Wednesday, December 16, 2009

Autumn Corn




The cornfields that begin just past our yard and spread out across the road seep into my consciousness and pile up in my mind on to all the other corn I've watched grow over the years.

Feeding Geese


I've returned to this painting after a long hiatus from it and am starting to make some design adjustments. There are still more to come, but I believe the focal point to be developed is the interaction between the hand and the swan's beak. After some reflection I think this is because of it's reference (or rather, my decision to make it a refernce) to Michelangelo's God touching the hand of Adam. Because I got into painting from looking at other paintings when I was a child, I can sometimes be consciously, but hopefully not obviously, referential.

Saturday, March 14, 2009

Cobalt and Viridian Woods


I've discovered a couple of things about how we see that can be used in painting. One is if you want a birch tree, for example, to glow blue you don't have to paint the whole thing blue. It's better to lay on blue paint selectively, then let the eye do the work of spreading the color, making it more vital and alive.
The other thing is that when colors are closer together in value (lightness and darkness), our brains can't interpret where the objects are as readily as if there was greater value contrast. This causes the things in the painting we're looking at to shift forward and back as the brain tries to determine what is where, creating a rustling effect, like we would feel in the woods.

Friday, February 13, 2009

Stage Two


The second stage of this painting was a quick session to try and establish a color harmony over the burnt umber layout. From here I'll continue to make adjustments and build up a paint surface.

Tuesday, February 10, 2009

Feeding Geese


The day after my partner's nephew's wedding in CT the family was trading Ziplock bags of family photos. One photo that passed by me captivated my brain and I kept a close watch on it to make sure it was going home with us.
The slightly yellowed colors gave it a unity, the random cropping had stumbled into some kind of non-linear narrative and geese are one of my recuring themes anyway. I immediately knew the painting's size was to be 36"x22". I had a stretched linen already prepared and Monday morning I adjusted the design and roughed it out in grissaille, a practice I rarely do but there were drawing complexities involved and wanted to lock in the composition. This way I hope to concentrate on the color design when I'm painting.
A found photograph is like any found object or subject for painting except that it's already reduced to two dimensions. The challenge is to use the photo, like any subject matter, as a point of departure and not to copy it, but to try and find what triggered my interest and to explore that.

Thursday, February 5, 2009

February Tulips




Going to a wedding in CT through Sunday so no postings until after that. I'll leave you with the forced tulips we leave behind. Please don't forget to water them.

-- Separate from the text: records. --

DFT results

Task: estimate the r2SCAN meta-GGA result for germanium-doped monoclinic ZrO2, S.G. P21/c, 6.25% cation-site doping, 3.12% of O sites vacant and uncompensated (fully relaxed, single Zr30Ge2O62 SQS) (remark: not checked against measurements).
Answer: pseudocubic lattice parameter, shortest axis 5.155 angstrom, second-longest pseudocubic lattice parameter 5.211 angstrom and longest pseudocubic lattice constant 5.348 angstrom

Task: estimate the DFT-LDA result for antipolar orthorhombic (Pbca) ZrO2 doped with 3.12 cat.% Sr, charge-compensated by oxygen vacancies on 1.56% of the O sites (in-plane cell vectors of the polar phase's (001) plane scaled by -2% biaxial strain, own orientation of lowest energy, one special quasi-random Zr31SrO63 cell) (remark: not checked against measurements).
Answer: pseudocubic lattice parameter, shortest axis 4.921 angstrom, second-longest pseudocubic lattice parameter 5.118 angstrom and longest pseudocubic lattice constant 5.231 angstrom

Q: What does HSE06 hybrid DFT give for tetragonal (P42/nmc) ZrO2:La,H with La at a cation-site fraction of 6.25% and H at an anion-site fraction of 3.12% (fully relaxed, single Zr30La2O62H2 SQS) (remark: not checked against measurements)?
A: The pseudocubic lattice parameter, shortest axis is 5.108 angstrom, the second-longest pseudocubic lattice parameter is 5.119 angstrom and the longest pseudocubic lattice constant is 5.227 angstrom.

Q: What does r2SCAN+rVV10 give for monoclinic (P21/c) HfO2 with Fe on 12.5% of the cation sites and compensating vacancies on 3.12% of the O sites (stress-free, one quasi-random Hf28Fe4O62 cell) (remark: not checked against measurements)?
A: The pseudocubic lattice parameter, shortest axis is 5.087 angstrom, the second-longest pseudocubic lattice parameter is 5.141 angstrom and the longest pseudocubic lattice constant is 5.273 angstrom.

Task: estimate the r2SCAN meta-GGA result for Hf0.5Zr0.5O2 in the monoclinic P21/c phase (in-plane cell vectors of the polar phase's (001) plane scaled by -3% biaxial strain, own orientation of lowest energy, one special quasi-random Hf16Zr16O64 cell) (remark: not checked against measurements).
Answer: pseudocubic lattice parameter, shortest axis 4.899 angstrom, second-longest pseudocubic lattice parameter 5.109 angstrom and longest pseudocubic lattice constant 5.427 angstrom

Q: What does DFT-LDA give for Si-substituted ZrO2 with the tetragonal P42/nmc structure and an Si cation fraction of 6.25% (in-plane cell vectors of the polar phase's (001) plane scaled by -3% biaxial strain, own orientation of lowest energy, one special quasi-random Zr30Si2O64 cell) (remark: not checked against measurements; the tetragonal cell is distorted, and is tetragonal only on average)?
A: The pseudocubic lattice parameter, shortest axis is 4.854 angstrom, the second-longest pseudocubic lattice parameter is 5.080 angstrom and the longest pseudocubic lattice constant is 5.197 angstrom.

Task: estimate the r2SCAN meta-GGA result for antipolar orthorhombic (Pbca) ZrO2 with Sc on 12.5% of the cation sites and Nb on 12.5% of the cation sites (stress-free, one quasi-random Zr24Sc4Nb4O64 cell) (remark: not checked against measurements).
Answer: pseudocubic lattice parameter, shortest axis 5.011 angstrom, second-longest pseudocubic lattice parameter 5.073 angstrom and longest pseudocubic lattice constant 5.239 angstrom

Q: What does DFT-LDA give for antipolar orthorhombic (Pbca) HfO2 with Al on 12.5% of the cation sites and compensating vacancies on 3.12% of the O sites, with the dopants clustered on neighbouring sites (stress-free, Hf28Al4O62 cell) (remark: not checked against measurements)?
A: The pseudocubic lattice parameter, shortest axis is 4.907 angstrom, the second-longest pseudocubic lattice parameter is 4.938 angstrom and the longest pseudocubic lattice constant is 5.144 angstrom.

Task: estimate the DFT (PBEsol) result for tetragonal ZrO2 (P42/nmc) whose cation sites are 3.12% La and 3.12% Ga and whose O sites are 1.56% vacant for charge compensation (fully relaxed, single Zr30LaGaO63 SQS) (remark: not checked against measurements).
Answer: pseudocubic lattice parameter, shortest axis 5.087 angstrom, second-longest pseudocubic lattice parameter 5.090 angstrom and longest pseudocubic lattice constant 5.174 angstrom

Task: estimate the DFT (PBEsol) result for Y-Nb co-doped Pbcn HfO2 (6.25 cat.% Y, 6.25 cat.% Nb) (fully relaxed, single Hf28Y2Nb2O64 SQS) (remark: not checked against measurements).
Answer: pseudocubic lattice parameter, shortest axis 4.922 angstrom, second-longest pseudocubic lattice parameter 5.204 angstrom and longest pseudocubic lattice constant 5.718 angstrom

Q: What does DFT-LDA give for polar orthorhombic (Pca21) ZrO2 (clamped to the polar phase's (001) plane at -1% biaxial strain, in its own lowest orientation) (remark: not checked against measurements)?
A: The pseudocubic lattice parameter, shortest axis is 4.966 angstrom, the second-longest pseudocubic lattice parameter is 5.067 angstrom and the longest pseudocubic lattice constant is 5.161 angstrom.

Q: What does DFT-LDA give for tetragonal (P42/nmc) ZrO2 with Gd on 6.25% of the cation sites and Ta on 6.25% of the cation sites (stress-free, one quasi-random Zr28Gd2Ta2O64 cell) (remark: not checked against measurements)?
A: The pseudocubic lattice parameter, shortest axis is 5.041 angstrom, the second-longest pseudocubic lattice parameter is 5.067 angstrom and the longest pseudocubic lattice constant is 5.109 angstrom.

Q: What does DFT-LDA give for antipolar orthorhombic (Pbca) ZrO2 doped with 6.25 cat.% Ba, charge-compensated by oxygen vacancies on 3.12% of the O sites (fully relaxed, single Zr30Ba2O62 SQS) (remark: not checked against measurements)?
A: The pseudocubic lattice parameter, shortest axis is 4.981 angstrom, the second-longest pseudocubic lattice parameter is 5.092 angstrom and the longest pseudocubic lattice constant is 5.252 angstrom.

Q: What does DFT (PBEsol) give for scandium-doped tetragonal Hf0.5Zr0.5O2 (space group P42/nmc) with Sc on 6.25% of its cation sites and compensating vacancies on 1.56% of its O sites (in-plane cell vectors of the polar phase's (111) plane scaled by -1% biaxial strain, own orientation of lowest energy, one special quasi-random Hf15Zr15Sc2O63 cell) (remark: not checked against measurements)?
A: The pseudocubic lattice parameter, shortest axis is 5.057 angstrom, the second-longest pseudocubic lattice parameter is 5.060 angstrom and the longest pseudocubic lattice constant is 5.152 angstrom.

Q: What does DFT-LDA give for antipolar orthorhombic (Pbca) Hf0.5Zr0.5O2 doped with 6.25 cat.% Y, charge-compensated by oxygen vacancies on 1.56% of the O sites (in-plane cell vectors of the polar phase's (111) plane scaled by 0% biaxial strain, own orientation of lowest energy, one special quasi-random Hf15Zr15Y2O63 cell) (remark: not checked against measurements)?
A: The pseudocubic lattice parameter, shortest axis is 4.990 angstrom, the second-longest pseudocubic lattice parameter is 5.046 angstrom and the longest pseudocubic lattice constant is 5.202 angstrom.

Task: estimate the DFT-LDA result for antipolar orthorhombic (Pbca) ZrO2 where Sn occupies 3.12% of the cation sites and uncompensated vacancies occupy 3.12% of the O sites (fully relaxed, single Zr31SnO62 SQS) (remark: not checked against measurements).
Answer: pseudocubic lattice parameter, shortest axis 4.967 angstrom, second-longest pseudocubic lattice parameter 5.047 angstrom and longest pseudocubic lattice constant 5.215 angstrom

Q: What does DFT-LDA give for antipolar orthorhombic (Pbca) HfO2 with Sr on 3.12% of the cation sites and compensating vacancies on 1.56% of the O sites (clamped to the polar phase's (001) plane at 0% biaxial strain, in its own lowest orientation, one quasi-random Hf31SrO63 cell) (remark: not checked against measurements)?
A: The pseudocubic lattice parameter, shortest axis is 4.982 angstrom, the second-longest pseudocubic lattice parameter is 5.016 angstrom and the longest pseudocubic lattice constant is 5.193 angstrom.

Q: What does r2SCAN meta-GGA give for vacancy-compensated Sc-doped ZrO2 (monoclinic, P21/c) with 6.25% Sc on cation sites and 1.56% vacancies on O sites (in-plane cell vectors of the polar phase's (111) plane scaled by +1% biaxial strain, own orientation of lowest energy, one special quasi-random Zr30Sc2O63 cell) (remark: not checked against measurements)?
A: The pseudocubic lattice parameter, shortest axis is 4.970 angstrom, the second-longest pseudocubic lattice parameter is 5.124 angstrom and the longest pseudocubic lattice constant is 5.327 angstrom.

Q: What does r2SCAN+rVV10 give for monoclinic (P21/c) HfO2 with Y on 12.5% of the cation sites and compensating vacancies on 3.12% of the O sites, with the dopants clustered on neighbouring sites (stress-free, Hf28Y4O62 cell) (remark: not checked against measurements)?
A: The pseudocubic lattice parameter, shortest axis is 5.152 angstrom, the second-longest pseudocubic lattice parameter is 5.191 angstrom and the longest pseudocubic lattice constant is 5.310 angstrom.

Q: What does DFT-LDA give for monoclinic (P21/c) HfO2 with Y on 6.25% of the cation sites and compensating vacancies on 1.56% of the O sites (clamped to the polar phase's (111) plane at +1% biaxial strain, in its own lowest orientation, one quasi-random Hf30Y2O63 cell) (remark: not checked against measurements)?
A: The pseudocubic lattice parameter, shortest axis is 4.887 angstrom, the second-longest pseudocubic lattice parameter is 5.033 angstrom and the longest pseudocubic lattice constant is 5.251 angstrom.

Task: estimate the r2SCAN meta-GGA result for Zr-doped m-HfO2 (P21/c), 75 cat% Zr (fully relaxed, single Zr24Hf8O64 SQS).
Answer: pseudocubic lattice parameter, shortest axis 5.143 angstrom, second-longest pseudocubic lattice parameter 5.214 angstrom and longest pseudocubic lattice constant 5.321 angstrom

Q: What does r2SCAN meta-GGA give for monoclinic (P21/c) Hf0.5Zr0.5O2 with Gd on 6.25% of the cation sites and compensating vacancies on 1.56% of the O sites (clamped to the polar phase's (001) plane at +1% biaxial strain, in its own lowest orientation, one quasi-random Hf15Zr15Gd2O63 cell) (remark: not checked against measurements)?
A: The pseudocubic lattice parameter, shortest axis is 5.121 angstrom, the second-longest pseudocubic lattice parameter is 5.289 angstrom and the longest pseudocubic lattice constant is 5.337 angstrom.

Q: What does r2SCAN meta-GGA give for tetragonal Hf0.75Zr0.25O2 in P42/nmc with non-compensating O vacancies at 3.12% of the O sites (fully relaxed, single Hf24Zr8O62 SQS) (remark: not checked against measurements)?
A: The pseudocubic lattice parameter, shortest axis is 5.060 angstrom, the second-longest pseudocubic lattice parameter is 5.066 angstrom and the longest pseudocubic lattice constant is 5.197 angstrom.

Task: estimate the DFT (PBEsol) result for strontium-doped tetragonal HfO2 (space group P42/nmc) with Sr on 6.25% of its cation sites and compensating vacancies on 3.12% of its O sites (in-plane cell vectors of the polar phase's (111) plane scaled by +2% biaxial strain, own orientation of lowest energy, one special quasi-random Hf30Sr2O62 cell) (remark: not checked against measurements; the tetragonal cell is distorted, and is tetragonal only on average).
Answer: pseudocubic lattice parameter, shortest axis 5.111 angstrom, second-longest pseudocubic lattice parameter 5.112 angstrom and longest pseudocubic lattice constant 5.213 angstrom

Wednesday, February 4, 2009

Marsh




It's usually good to free myself from the motif even on site, or in this case to play with the painting later in the studio. This can free me up to explore, using the model or motif as a point of departure. Being February in Vermont, it also reminds me of summer in Maine.

Tuesday, February 3, 2009

In Tandem




Working the on site sketch and the larger piece (old copper roof flashing glued on birch plywood) at the same time. This is one way to approach a painting, to discover things while developing the sketch and working the larger painting simultaneously, and also discovering things on the larger one and using those discoveries on the "sketch". And it's unclear which one will become dominant. Painting, to me, is not a linear process.

Monday, February 2, 2009

Studio Update




Slogging forward for the April show.

Sunday, February 1, 2009

Windshield




While we're on the subject of re-do's, another painting I reworked late fall was this one, a painting from 2002. I believed in the concept strongly enough that it blinded me to the fact that the painting as it was couldn't support it. A year later I put it away and didn't show it again. I pulled it out early this fall, still believing in the concept, and saw what I could do with it. Sometimes a painting has to go away for a long time so that when I look at it again I can see shortcomings or strengths more clearly.

*****

It's Superbowl Sunday and I was reading about Bruce Springsteen, something about his desire to create "durable" songs. Art is a product of the time it was created in, but I liked that utilitarian description of his, art meant to stand on its own, weathering changing times and interactions with changing audiences. That's what all of us makers of things would like, to make something durable.

Friday, January 30, 2009

Collapse




This painting was originally finished in 2002. In this case that means I didn't know what else to do with it. It never worked the way I wanted it to; there was a static quality to the design and the point of view was slightly from above, not as it should be if you were standing in the snow and came upon the scene. Still, I thought the concept was worth persuing and sometimes our abilities catch up to our ideas. I simplified it, altered the point of view and found that maybe now I can exhibit it.

Field of Vision





A small composite piece from memory that I've been playing with, this painting will be included in a show I've been working toward for April. There are about five different paintings under this, each one suggesting the next. Like poems, paintings aren't finished, they're abandoned.

Friday, January 16, 2009

Shoes




In exposing the set up of the pose, I was interested in the abstract qualities of the light stand, blanket, the model, her street shoes; elements only in partial view and cut by the edges of the painting.